Exercise brief: Using the text on fan motors below, explain in one or two sentences why it advises buying a new motor when the bearings are worn out.

Source document:
──────────────────────────────

A squirrel cage fan draws less current when its flow is blocked.
Therefore clogged media would not directly harm the motor.
However.  Most of fan motors are designated "air over" which means
they have to have a healthy flow of air over the case in order to
stay cool.  Most likely the motor overheated enough to cause winding
failure and a high resistance short that "shortens" up as it gets
hot.  Complete failure is just around the corner.  If the motor
starts willingly, that will be the problem.  If it drags slowly up
to speed, then it is worn out bearings.  Fan duty blower motors are
generally too cheap to spend the labor replacing the bearings - just
buy a new one.  Less than $100 retail.

If you're really cheap and want to join the SMS club AND you get to
the motor NOW before you try to start it again, you can try
disassembling it (careful, the internal wires will be brittle from
heat) and saturating it with red glyptol dielectric paint.

──────────────────────────────

Available data:
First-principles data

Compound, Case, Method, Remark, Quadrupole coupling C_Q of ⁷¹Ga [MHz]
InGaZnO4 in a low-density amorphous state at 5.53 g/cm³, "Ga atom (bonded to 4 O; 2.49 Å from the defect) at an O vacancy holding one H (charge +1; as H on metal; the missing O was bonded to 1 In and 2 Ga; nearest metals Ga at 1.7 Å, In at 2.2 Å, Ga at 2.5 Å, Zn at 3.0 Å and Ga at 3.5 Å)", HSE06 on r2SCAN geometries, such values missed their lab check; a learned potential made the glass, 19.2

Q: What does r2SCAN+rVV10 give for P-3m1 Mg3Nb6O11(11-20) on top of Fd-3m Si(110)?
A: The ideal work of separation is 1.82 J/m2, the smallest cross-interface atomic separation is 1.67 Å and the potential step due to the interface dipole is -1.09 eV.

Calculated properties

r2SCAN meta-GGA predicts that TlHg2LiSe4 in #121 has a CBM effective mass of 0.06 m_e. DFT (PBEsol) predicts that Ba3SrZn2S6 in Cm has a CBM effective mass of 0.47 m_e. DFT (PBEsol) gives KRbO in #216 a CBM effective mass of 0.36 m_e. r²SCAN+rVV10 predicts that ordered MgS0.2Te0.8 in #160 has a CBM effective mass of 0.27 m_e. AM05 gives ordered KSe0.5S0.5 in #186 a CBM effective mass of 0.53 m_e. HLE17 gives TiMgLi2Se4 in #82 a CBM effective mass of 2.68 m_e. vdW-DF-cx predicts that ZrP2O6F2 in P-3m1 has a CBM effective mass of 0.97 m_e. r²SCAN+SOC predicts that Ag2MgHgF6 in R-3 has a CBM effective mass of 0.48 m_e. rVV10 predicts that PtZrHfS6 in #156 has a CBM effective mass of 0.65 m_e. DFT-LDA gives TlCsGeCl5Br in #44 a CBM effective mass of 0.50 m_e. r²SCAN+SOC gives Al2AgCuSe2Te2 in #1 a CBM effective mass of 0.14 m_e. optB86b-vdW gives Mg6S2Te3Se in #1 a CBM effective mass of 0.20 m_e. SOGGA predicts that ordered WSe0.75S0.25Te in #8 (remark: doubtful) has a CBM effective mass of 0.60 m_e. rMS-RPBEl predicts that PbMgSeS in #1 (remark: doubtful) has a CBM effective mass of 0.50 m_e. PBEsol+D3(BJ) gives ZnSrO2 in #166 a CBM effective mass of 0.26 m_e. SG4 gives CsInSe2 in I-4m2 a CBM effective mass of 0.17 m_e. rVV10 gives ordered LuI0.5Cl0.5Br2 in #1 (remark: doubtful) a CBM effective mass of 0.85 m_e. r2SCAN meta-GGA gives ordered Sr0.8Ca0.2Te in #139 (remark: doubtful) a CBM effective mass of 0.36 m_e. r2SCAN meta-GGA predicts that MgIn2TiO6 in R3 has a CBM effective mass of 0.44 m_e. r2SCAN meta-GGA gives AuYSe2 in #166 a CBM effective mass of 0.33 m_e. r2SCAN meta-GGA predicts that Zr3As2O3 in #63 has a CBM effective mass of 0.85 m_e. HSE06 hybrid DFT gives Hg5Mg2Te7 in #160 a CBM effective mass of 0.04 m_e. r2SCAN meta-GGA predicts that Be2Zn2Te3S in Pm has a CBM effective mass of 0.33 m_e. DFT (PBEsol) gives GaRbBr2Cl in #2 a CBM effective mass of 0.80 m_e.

──────────────────────────────

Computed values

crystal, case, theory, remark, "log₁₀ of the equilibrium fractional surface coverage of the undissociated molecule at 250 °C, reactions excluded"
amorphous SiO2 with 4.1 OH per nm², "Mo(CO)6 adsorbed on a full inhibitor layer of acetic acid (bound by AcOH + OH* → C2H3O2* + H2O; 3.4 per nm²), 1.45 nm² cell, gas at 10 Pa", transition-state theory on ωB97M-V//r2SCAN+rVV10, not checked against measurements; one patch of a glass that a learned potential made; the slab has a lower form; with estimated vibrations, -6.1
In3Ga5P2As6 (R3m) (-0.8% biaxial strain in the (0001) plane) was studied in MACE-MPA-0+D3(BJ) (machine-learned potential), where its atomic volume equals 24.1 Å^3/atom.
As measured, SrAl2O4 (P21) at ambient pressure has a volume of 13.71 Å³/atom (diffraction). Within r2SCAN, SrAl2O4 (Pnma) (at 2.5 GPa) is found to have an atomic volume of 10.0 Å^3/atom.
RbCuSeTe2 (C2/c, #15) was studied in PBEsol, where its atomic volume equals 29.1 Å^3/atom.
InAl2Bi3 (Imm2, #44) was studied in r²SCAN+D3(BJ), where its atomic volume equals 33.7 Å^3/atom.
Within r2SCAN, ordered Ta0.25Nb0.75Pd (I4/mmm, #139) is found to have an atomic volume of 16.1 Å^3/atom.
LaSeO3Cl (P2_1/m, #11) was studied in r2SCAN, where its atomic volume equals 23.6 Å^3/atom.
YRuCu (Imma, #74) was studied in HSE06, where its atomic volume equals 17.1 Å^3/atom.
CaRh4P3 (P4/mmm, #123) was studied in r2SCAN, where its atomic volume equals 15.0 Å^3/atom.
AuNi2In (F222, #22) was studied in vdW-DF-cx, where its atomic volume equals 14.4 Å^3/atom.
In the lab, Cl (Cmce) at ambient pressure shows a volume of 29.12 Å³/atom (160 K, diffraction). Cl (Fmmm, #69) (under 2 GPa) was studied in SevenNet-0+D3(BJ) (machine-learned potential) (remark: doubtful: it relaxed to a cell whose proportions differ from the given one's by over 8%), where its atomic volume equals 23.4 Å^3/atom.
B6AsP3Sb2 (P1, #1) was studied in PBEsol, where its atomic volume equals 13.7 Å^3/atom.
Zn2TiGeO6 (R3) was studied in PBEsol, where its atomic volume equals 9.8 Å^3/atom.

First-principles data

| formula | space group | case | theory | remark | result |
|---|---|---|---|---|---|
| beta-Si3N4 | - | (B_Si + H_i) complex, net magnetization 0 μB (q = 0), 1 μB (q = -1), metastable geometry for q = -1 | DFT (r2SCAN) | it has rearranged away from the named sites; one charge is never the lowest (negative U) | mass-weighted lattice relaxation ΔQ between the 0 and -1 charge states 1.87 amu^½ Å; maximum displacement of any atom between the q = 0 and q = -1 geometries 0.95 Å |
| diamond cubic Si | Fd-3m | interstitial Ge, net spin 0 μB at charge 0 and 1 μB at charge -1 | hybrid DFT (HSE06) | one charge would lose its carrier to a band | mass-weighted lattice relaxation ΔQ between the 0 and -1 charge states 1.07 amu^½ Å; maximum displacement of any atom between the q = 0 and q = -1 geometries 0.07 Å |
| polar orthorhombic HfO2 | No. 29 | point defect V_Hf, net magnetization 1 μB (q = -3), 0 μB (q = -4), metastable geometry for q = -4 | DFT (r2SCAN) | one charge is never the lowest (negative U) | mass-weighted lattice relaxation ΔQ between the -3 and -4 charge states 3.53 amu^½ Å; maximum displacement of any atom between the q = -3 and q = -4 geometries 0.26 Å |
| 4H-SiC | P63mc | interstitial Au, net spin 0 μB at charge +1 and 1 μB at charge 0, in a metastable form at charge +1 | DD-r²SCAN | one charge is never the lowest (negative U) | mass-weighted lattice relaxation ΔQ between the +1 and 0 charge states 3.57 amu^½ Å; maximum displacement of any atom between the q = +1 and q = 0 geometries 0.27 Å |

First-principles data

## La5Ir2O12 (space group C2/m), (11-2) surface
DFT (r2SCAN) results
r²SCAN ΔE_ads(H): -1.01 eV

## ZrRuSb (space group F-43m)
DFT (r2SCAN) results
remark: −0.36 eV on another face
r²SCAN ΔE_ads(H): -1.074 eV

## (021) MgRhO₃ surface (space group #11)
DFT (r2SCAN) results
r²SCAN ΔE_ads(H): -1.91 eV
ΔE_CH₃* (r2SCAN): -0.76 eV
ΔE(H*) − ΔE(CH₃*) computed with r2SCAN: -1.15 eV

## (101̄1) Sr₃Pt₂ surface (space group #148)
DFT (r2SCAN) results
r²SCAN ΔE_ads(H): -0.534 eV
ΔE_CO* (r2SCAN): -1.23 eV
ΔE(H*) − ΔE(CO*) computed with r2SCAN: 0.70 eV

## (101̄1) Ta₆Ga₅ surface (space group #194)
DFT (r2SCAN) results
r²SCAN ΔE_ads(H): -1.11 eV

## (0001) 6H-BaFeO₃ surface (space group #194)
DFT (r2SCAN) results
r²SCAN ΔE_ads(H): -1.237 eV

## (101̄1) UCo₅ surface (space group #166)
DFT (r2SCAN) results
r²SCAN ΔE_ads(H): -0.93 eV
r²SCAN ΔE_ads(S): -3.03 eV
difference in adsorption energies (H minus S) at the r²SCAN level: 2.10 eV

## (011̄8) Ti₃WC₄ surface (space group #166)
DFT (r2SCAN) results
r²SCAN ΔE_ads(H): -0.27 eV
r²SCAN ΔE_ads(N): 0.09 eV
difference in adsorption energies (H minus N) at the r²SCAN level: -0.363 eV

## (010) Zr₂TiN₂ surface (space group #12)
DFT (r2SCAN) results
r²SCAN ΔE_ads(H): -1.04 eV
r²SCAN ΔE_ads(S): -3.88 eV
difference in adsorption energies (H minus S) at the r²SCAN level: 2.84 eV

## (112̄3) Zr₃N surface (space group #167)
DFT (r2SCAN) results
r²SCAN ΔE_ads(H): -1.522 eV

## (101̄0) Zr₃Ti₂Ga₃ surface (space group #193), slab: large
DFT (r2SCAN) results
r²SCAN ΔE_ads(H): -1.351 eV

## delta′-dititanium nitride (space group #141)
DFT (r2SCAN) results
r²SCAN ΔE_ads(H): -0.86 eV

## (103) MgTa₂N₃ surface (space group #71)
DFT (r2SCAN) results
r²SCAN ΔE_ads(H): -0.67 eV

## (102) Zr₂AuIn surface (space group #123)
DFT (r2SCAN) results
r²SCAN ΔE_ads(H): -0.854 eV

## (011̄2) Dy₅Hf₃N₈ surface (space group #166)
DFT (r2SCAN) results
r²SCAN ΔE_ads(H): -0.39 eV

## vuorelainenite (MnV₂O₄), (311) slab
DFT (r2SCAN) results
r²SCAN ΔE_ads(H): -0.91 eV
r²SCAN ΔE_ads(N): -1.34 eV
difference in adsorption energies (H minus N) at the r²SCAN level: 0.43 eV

──────────────────────────────

Task answer: Fan duty blower motors are generally too cheap to be worth the labor of replacing the bearings. A new one costs less than $100 retail.